START Text under study

Skip to content

Fix JTCJ_island missing off-diagonal cone terms#1407

Merged
adenzler-nvidia merged 1 commit into
google-deepmind:mainfrom
adenzler-nvidia:adenzler/fix-jtcj-island-cone
Jun 4, 2026
Merged

Fix JTCJ_island missing off-diagonal cone terms#1407
adenzler-nvidia merged 1 commit into
google-deepmind:mainfrom
adenzler-nvidia:adenzler/fix-jtcj-island-cone

Conversation

@adenzler-nvidia

Copy link
Copy Markdown
Collaborator

Summary

  • The dense-Jacobian branch of _update_gradient_JTCJ_island drops the swap-pair cone term hcone * J[ic2, i] * J[ic1, j] for the dim1id != dim2id case whenever any of the four J entries used in the inner block is zero. Per-cell H is then short the J[ic2, a] * J[ic1, b] half of the off-diagonal cone contribution.
  • Replace the conditional swap-pair block with a separate full loop for the second rank-1 term, gated on dim1id != dim2id. Both loops keep the original aggressive J==0 early-skip.

END Text under study

According to the pull request above, which branch of _update_gradient_JTCJ_island drops the swap-pair cone term?

START Given data

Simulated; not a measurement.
{"formula": "Ta3Si", "space_group": "P4_2/n", "property": "electron–phonon coupling and superconductivity", "method": {"name": "Harmonic phonons and their coupling to the electrons by linear response in PBEsol, without spin–orbit coupling, and then the isotropic Eliashberg equations, with an assumed μ* of 0.13, the conventional value (arXiv:cond-mat/9604124), which we take at the phonons' root mean square energy", "program": "dft", "known_error": "In our tests on 33 superconductors, which were without spin–orbit coupling, it missed the measured transition temperatures by a factor of about two on average, and 19 values of λ that are inferred from experiment by a factor of 1.4."}, "notes": ["The mesh of phonons stands for a supercell 14 Å wide. The electrons' smearing of 0.4 eV, with which the phonons were calculated, can hide a weak charge-density wave. For the sums over the Fermi surface, the phonons and their coupling were interpolated onto a much denser mesh.", "The anisotropic transition temperature is from equations that let the gap vary over the Fermi surface, and follow the density of states away from the Fermi level.", "Spin–orbit coupling is left out, which may matter with Ta.", "A transition temperature of zero means that none was found down to 0.1 K.", "It's in PBEsol since the DFT code's linear response in r²SCAN, as we've set it up, could have outlasted the time that we give a run."], "caution": "Some of these results are doubtful; see the notes after them.", "structure": {"origin_choice": 2, "cell": {"a": 10.168, "c": 5.194}, "sites": [["Ta", "8g", 0.0364, 0.563, 0.2357], ["Ta", "8g", 0.104, 0.2312, 0.0244], ["Ta", "8g", 0.1495, 0.6641, 0.7188], ["Si", "8g", 0.045, 0.2194, 0.5308]], "relaxed_in": "r²SCAN", "starting_structure": "a calculated one from the Materials Project"}, "values": {"electron_phonon_coupling_lambda": 0.35, "lambda_by_the_element_that_moves": {"Ta": 0.33, "Si": 0.03}, "three_lowest_branches_share_of_lambda_percent": 8, "most_strongly_coupled_share_of_the_zone_that_gives_half_of_lambda_percent": 47, "superconducting_temperature_K": 0.0, "superconducting_temperature_at_other_mu_star_K": {"0.10": 0.3, "0.16": 0}, "superconducting_temperature_anisotropic_K": 0.11, "sommerfeld_coefficient_with_phonon_enhancement_mJ_per_K2_per_mol_of_formula_units": 7.1, "states_of_both_spins_at_fermi_level_per_eV_per_atom": 0.55, "plasma_energy_eV": 1.7, "root_mean_square_fermi_speed_1e6_m_per_s": 0.18, "coupling_weighted_logarithmic_mean_phonon_energy_meV": 15, "coupling_weighted_root_mean_square_phonon_energy_meV": 18, "lambda_times_mean_square_phonon_energy_meV2": 120, "phonon_energy_below_which_half_of_lambda_lies_meV": 14, "highest_phonon_energy_meV": 53}, "measured": ["Measured on Ta3Si (A15, Pm-3n): superconducting temperature 8.6 K (made by explosive compression)."], "ground_state": {"method": "r²SCAN", "program": "dft", "energy_above_hull_meV_per_atom": 0, "magnetic_order": "none"}, "notes_on_the_results": {"notes": ["The values aren't for the structure given, but for the one to which it relaxes again in PBEsol, where its volume is 1.5% smaller.", "With an eighth of the points on the mesh for the Fermi surface, λ comes out 2% lower. The full mesh's density of states is within 3% of the converged one. The phonons' own mesh wasn't refined. At q = (0.5, 0, 0), q = (0.5, 0, 0.5), q = (0.5, 0.5, 0) and q = (0.5, 0.5, 0.5) in the reciprocal axes of the cell that is given, where a distortion would double the primitive cell, the phonons are merely interpolated, so an instability there could be missed.", "The remaining notes are on the crystal's structure and ground state.", "Learned potentials relaxed some other structures of this formula and put them higher, and DFT didn't calculate them, so one may still be lower."]}, "run_times": {"this_property": ["PBEsol single point (32 atoms, 24 k-points): 15 s on 4 vCPUs (Intel Xeon).", "PBEsol single point (32 atoms, 160 k-points): 24 s on 16 vCPUs (Intel Xeon).", "PBEsol relaxation (32 atoms, 72 k-points, 7 steps): 10 s on 16 vCPUs (AMD EPYC).", "PBEsol DFPT electron–phonon coupling with its ground state, Boltzmann resistivity and Eliashberg equations (32 atoms, 32 k-points, 4-point q-mesh, 864-point fine k- and q-mesh): 2.1 h on 60 vCPUs (AMD EPYC).", "Together these used 125 vCPU-hours."]}}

END Given data

> [Task output]
The dense-Jacobian branch.